Embracing your dual roles of parent and teacher

being both parent and teacher

Parents often feel conflicted about being both parent and teacher.
They don't know how those two roles will combine, or how to 'switch hats',
so to speak. 

Here's some good news—you don't have to switch hats. Parent and teacher are not separate roles. How do I know this? Because every parent teaches their child important core skills, starting at birth. How to speak, identify objects and concepts, how to crawl, then how to walk. Parents read to their children, take them to the store, the doctor, the zoo, the children's museum. 

Every one of these experiences adds up to a child learning about the world and their place in it. When parents divorce themselves from the learning process, they do themselves and their children a disservice. 

We've placed professional teachers on a pedestal to the extent that we have demoted parenting to an act of reproduction and basic caretaking, with schools in the overarching role of character building, education, and life preparation. 

This couldn't be further from the truth, or the truth as it should be. 

Teachers train in how to impart knowledge to large groups of children, and how to assess their progress. This is a good thing, and I would never want to be perceived as dismissive of the importance of education for a healthy society, and how teachers contribute to that effort. 

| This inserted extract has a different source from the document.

interstitial H near the interface of amorphous SiO2 on amorphous InGaZnO4 (model 2), 0.9 Å into the amorphous SiO2 from interface 2, bonded to 1 O at charge +1, bonded to 1 Zn at charge -1 by TASK (remark: one site in one model; its depth differs with its charge; the same calculation in HSE06 missed its lab check) -> (+1/-1) charge transition level above the a-InGaZnO₄ VBM 2.46 eV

But parents are the most essential element of the learning process. Whether you are a homeschool parent or your children attend a school, you are the linchpin, and your child's success hinges on your involvement, support, and perseverance. 

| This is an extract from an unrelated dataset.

CsPbSnCl5 in Fmmm by DFT-PBE (remark: doubtful) → electron band mass 0.60 m₀
AsNbO4 in Cmcm by DFT-PBE (remark: doubtful) → electron band mass 0.55 m₀
Al6P4AsSb in Cm by DFT-PBE (remark: doubtful) → electron band mass 0.34 m₀
KMgScN2 in P-4m2 by PBE+rVV10L → electron band mass 0.39 m₀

I think what parents most often fear is the vulnerability of teaching academics, because you will inevitably have to speak these words--"I don't know."  

Here's some more good news; saying "I don't know" is an important life skill to learn. Is it really better to pretend you know something, or to stand silent and afraid to ask a question and learn?  

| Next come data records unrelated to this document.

Calculated properties

Compound & Space group & Method & Result \\
\hline
ordered PtGe$_{0.25}$Si$_{0.75}$ & Pm, No. 6 & DFT-PBEsol & d$_{min}$(Ge–first shell) 2.503 Å; distance from germanium to the furthest atom in its first coordination sphere 2.911 Å \\
CrZn$_3$As$_2$Cl$_2$ & Cmm2, No. 35 & MACE-MPA-0 (machine-learned potential) & K$_0$ 38 GPa \\
ordered GaP$_{0.5}$As$_{0.25}$Sb$_{0.25}$ & Pm, No. 6 & PET-OMat-S+D3(BJ) (machine-learned potential) & Debye temperature (elastic) 327.5 K \\
AgFeZrF$_7$ & Cmcm, No. 63 & PBE+U & unit cell dimension a 6.753 Å; lattice constant b 10.54 Å; c lattice constant 8.186 Å \\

Calculated properties

With TM, we obtain for La2Co2AlSi (space group P4mm) a calculated electronic band gap of 0.00 eV.
With DFT-LDA, we obtain for rock-salt CaO (uniaxially strained by +0.8% along [110]) (remark: without LO-TO splitting) a highest-frequency Γ mode without LO–TO splitting of 295 1/cm. Experiment gives unstrained CaO (Fm-3m) a highest zone-centre phonon of 295 cm⁻¹ (infrared dielectric response).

No, it isn't better. Your children need to understand that learning is a lifelong process. They will need to acquire knowledge and skills their entire life if they want to be productive and successful. Your example in this area is important, and it starts with saying, "I don't know", and continues with "Let's find out!" 

As a parent/teacher, you may sometimes have to express your ignorance, but you also will share your experiences, interests, and passions with the people you love the most. You will learn alongside them, showing them how to admit they are afraid, and to work through it. You may sometimes be wrong and have to apologize or stand corrected.  

In other words, you will be human.  

But who better to be human with than your children?  

Don't be intimidated or feel like a second class citizen as a parent. Society is built on healthy personal relationships, and one of the most foundational relationships is that of parent and child. You are not arbitrary or optional. So no matter where your child receives their academic training, you must be deeply involved in their lives, encouraging them to read, explore, study, and listen. You are responsible to help them form good habits and develop character graced with compassion, generosity, courage, and conviction.  

Embrace  your identity as both parent and teacher,
and don't give them up for anyone or anything.